Lansing — Many students at Michigan State University are aware that the school and administration tends to have a liberal bent, but why does the State News also choose to peddle anti-conservative sentiment in so many of its politics and education stories?
MSU’s student newspaper should serve the student body of MSU, not peddle political and bureaucratic propaganda. Yet in an article from April, the State News decided to investigate why many conservative-leaning students were “putting their professors on blast.”
Their main evidence was that a student named Jackson McIntyre posted a picture on X of a multiple-choice question from his class. The question asked why white people were overrepresented in ice hockey, and students could then select one of four options to explain the discrepancy: “economic inequality,” “racial discrimination,” “both,” or “other.”
McIntyre explained: “Race doesn’t determine your income, there’s no discrimination in professional sports. If you’re the best congrats you play professional, if you’re not you don’t play it’s as simple as that.”
The State News went on to list other MSU professors who have been targeted by conservatives before. Behavioral Science Professor Alexa Veenena wrote to students after the 2024 election and claimed that it was “unbelievable” that “so many Americans are so utterly naïve and would fall for this and support misogyny, racism, xenophobia, hate, and violence.”
She continued to write that “you must be as devastated as I am,” making the blatant assumption that all who surround her act and think exactly like her. I have been in these exact situations: A professor assumes their whole class is in agreement, so they start on an ultra-leftist tirade without any room for dissent.
Instead of acknowledging the discomfort many conservative-leaning students feel in the classroom and on campus, the State News instead went on to defend these professors and find a random “expert” to claim that students posting about their professors is “a bit like McCarthyism,” despite also recognizing she “doesn’t deny that there are professors who shove their politics down the throats of their students.”

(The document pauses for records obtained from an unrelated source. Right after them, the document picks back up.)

{"compound": "trigonal Ba1 P2 Zn2", "space_group": "P-3m1, No. 164", "method": "BEEF-vdW", "isotropic shear modulus μ (Hill approximation) [GPa]": 38.04, "Young's modulus (Voigt–Reuss–Hill average) [GPa]": 93.40, "C11 [GPa]": 110.2, "C12 [GPa]": 23.98, "C13 [GPa]": 31.21}
{"compound": "Ti2VMoC4", "space_group": "C2/m", "method": "r²SCAN+D3(BJ)", "mean atomic volume [A^3/atom]": 9.7}
{"compound": "monoclinic C7H3F2N", "space_group": "P2_1/m, No. 11", "system": "at a pressure of 1.5 GPa", "method": "r²SCAN+D3(BJ)", "remark": "doubtful", "reciprocal of the direction-averaged inverse hole effective mass [m₀]": 2.576}
{"compound": "tetragonal YNbO4", "space_group": "I4_1/a, No. 88", "method": "PBEsol", "calculated minimum direct energy gap [eV]": 4.012, "measured": "YNbO4 (C2/c): band gap = 4.1 eV (powder, absorption edge and luminescence excitation)"}
{"compound": "triclinic Ag3 Al4 Mg2 Pd1", "space_group": "P1, No. 1", "system": "uniaxially strained by +2.4% along [100]", "method": "PBEsol", "DOS near E_F (about ±0.2 eV) [states/eV per atom]": 0.297, "elastic strain energy [meV per atom]": 2.647, "uniaxial stress σ (positive in tension) [GPa]": 1.836}
{"compound": "monoclinic Au1 F1 O1", "space_group": "C2/m, No. 12", "method": "PBEsol", "formation energy from the elements [eV per atom]": -0.19}
{"compound": "CuNiAl", "space_group": "P3m1", "method": "EAM (force field)", "lowest zone-centre optic mode frequency (negative when imaginary) [cm-1]": 52.16}
{"compound": "rhombohedral O8 Sr3 Ta2", "space_group": "R-3m, No. 166", "system": "uniaxially strained by -1% along [1-100]", "method": "PBEsol", "mean atomic volume [A^3/atom]": 15.5}
{"compound": "wurtzite HgS", "method": "vdW-DF-cx", "formation energy from the elements [eV per atom]": -0.35, "measured": "HgS (cinnabar (red), P3121): formation enthalpy = -13.9 kcal/mol"}
{"compound": "orthorhombic Cd4 S7 Sn3", "space_group": "Imm2, No. 44", "method": "PET-OMAD-S (machine-learned potential)", "lowest zone-centre optic mode frequency (negative when imaginary) [cm-1]": 34.48}
{"compound": "triclinic Ba1 O12 Sc2 Te4", "space_group": "P-1, No. 2", "method": "MACE-MPA-0 (machine-learned potential)", "mean atomic volume [A^3/atom]": 17.8}
{"compound": "Zn3HgSe4", "space_group": "Pmm2", "system": "Pm order", "method": "r2SCAN", "mean atomic volume [A^3/atom]": 24.3}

First-principles data

Task: estimate the r²SCAN result for manganese carbodiimide (MnCN2) in #166.
Answer: magnetisation μ0M in r2SCAN 0.00 T

Task: estimate the r2SCAN+U result for Mg3MnO4 in #166.
Answer: density 4.10 g/cm³ and energy above competing phases 13 meV/atom

Task: estimate the r²SCAN result for Pd3Al in Pm-3m.
Answer: shear modulus 55 GPa and Young's modulus 149 GPa

Q: What does r2SCANh give for KAgC2O5 in P21?
A: The calculated band gap is 4.43 eV.

Q: What does PBE give for CaZnAsH in #156?
A: The formation energy is -0.65 eV per atom.

Task: estimate the HSE06 result for Hf2ZrN4 in #63.
Answer: calculated band gap 0.71 eV

Q: What does r²SCAN give for SrRhF7 in #2?
A: The density is 3.92 g/cm³, the energy above competing phases is 13 meV/atom and the cohesive energy is 3.96 eV/atom.

Q: What does r²SCAN give for KCaBi in #129?
A: The volume is 40.9 Å³ per atom.

Q: What does r²SCAN give for TiCoBi in #216?
A: The calculated band gap is 1.01 eV.

Task: estimate the r²SCAN result for TlCuW2O8 in #2.
Answer: formation energy -1.75 eV per atom

Q: What does PBE give for DyNiGa in #62?
A: The density is 8.94 g/cm³, the energy above competing phases is -37 meV/atom and the states at Fermi level is 0.64 per eV per atom.

Q: What does r2SCAN+U give for ScWO4 in #30?
A: The net magnetic moment is 0.00 μB per atom.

CrFePt2 in P4/mmm
functional: r²SCAN
density of states N(E) averaged over approximately EF ± 0.4 eV: 0.769 states/eV per atom
max. atomic spin moment ms: 3.276 μB

TiCr3N4 in Pm-3m
functional: PET-OMat-S (machine-learned potential)
remark: not the ground state
formation enthalpy: -0.78 eV/atom

SiSn in P3m1
functional: PBEsol
elastic stiffness coefficient c33: 120.7 GPa
elastic stiffness coefficient c44: 27.70 GPa
Poisson's ratio (Voigt–Reuss–Hill average): 0.297
HV (empirical estimate): 4.062 GPa
polycrystalline longitudinal sound velocity: 4.521 km/s
transverse elastic wave velocity in the polycrystal: 2.428 km/s

NaYIr5Ag5 in Cmm2, at 9 GPa
functional: r²SCAN+SOC
density of states N(E) averaged over approximately EF ± 0.4 eV: 0.568 states/eV per atom

Mo3Ru3Co in R3m, +3% biaxial strain in the (0001) plane
functional: PET-OMat-S (machine-learned potential)
mean atomic volume: 14.8 Å³/atom

GeSi4C5 in P3m1
functional: r²SCAN
min. optical phonon freq. at Γ (imag. as negative): 138.3 cm-1

FeBC in P63mc, on the lattice of OsBC
functional: PBEsol
density of states N(E) averaged over approximately EF ± 0.2 eV: 0.279 states/eV per atom
spin polarization ratio near the Fermi energy: -43.87 %
max. atomic spin moment ms: 2.827 μB

KI in Pm-3m
functional: PBE
one-third of the trace of the high-frequency dielectric tensor: 3.201
experiment: KI (cubic, Fm-3m): electronic permittivity = 2.7

BiFeO3 in R3c
functional: revPBE
remark: not the ground state
total magnetic moment per atom: 0.70 μ_B/atom
experiment: BiFeO3 (perovskite): saturation moment per atom = 0.01 μB (in a saturating field, 5 K, weak ferromagnetism of canted antiferromagnet, epitaxial film, SQUID magnetometry)

ZnSnBr6, two-dimensional structure
functional: HSE06
theoretical direct band gap: 3.064 eV

gray antimony (Sb), started as R-3m
functional: rev-vdW-DF2
remark: doubtful
density of states N(E) averaged over approximately EF ± 0.4 eV: 0.182 states/eV per atom

GaAl2PAs2 in P3m1, at 0.5 GPa
functional: PBEsol
min. optical phonon freq. at Γ (imag. as negative): 59.64 cm-1
one-third of the trace of the high-frequency dielectric tensor: 10.23

Ga3AlN2P2 in Cm, -0.8% uniaxial strain along [010]
functional: LDA
theoretical E_gap: 0.00 eV

In3GaAl2P6 in P3m1, +1.12% shear strain between [11-20] and [0001]
functional: PBEsol
conduction-band effective mass: 0.13 m_e

Ba3MnV2O9 in P63/mmc
functional: PBE+U
mean atomic volume: 13.8 Å³/atom

NbCrGe in P3m1
functional: SevenNet-l3i5 (machine-learned potential)
remark: doubtful: it relaxed to a cell whose proportions differ from the given one's by over 8%; without LO-TO splitting
highest-frequency Γ mode without LO–TO splitting: 296 cm-1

And if professors, MSU admin, and the State News want to push the narrative that education is front and center, then why do professors like Shlagha Borah cancel class in the wake of the 2024 election, citing the need to “grieve” and claiming the she cannot, in good conscience, go about her day “like everything is alright.”
There are so many more examples of ways the State News perpetuates anti-conservative bias and sentiment. Many times, instead of doing their due diligence, they parrot talking points of administration officials, professors, and prominent Democrats.
While reporting on the Michigan House Republican Education Budget, for example, they reeled at how the plan would cut a dollar of government funding for every dollar spent on DEI initiatives at MSU. The author seemed not to understand that the school could simply claw back that funding by eliminating unnecessary policies. And, despite it being the House Republican plan, they decided to interview a House Democrat about it.
As of June 30, 2024, the MSU’s Finance Office reported the university’s financial assets totaled $8.5 billion. I think they can work around a slight budget cut, make the necessary improvements, and continue properly educating the next generation. The State News wants people to believe otherwise.
Maybe instead of being dedicated to professors driven by political agendas, the State News could actually report on what is affecting students and how to better our campus environment, not act as a glorified PR firm for the Left.
Eli Raykinstein is a junior at Michigan State University studying political science.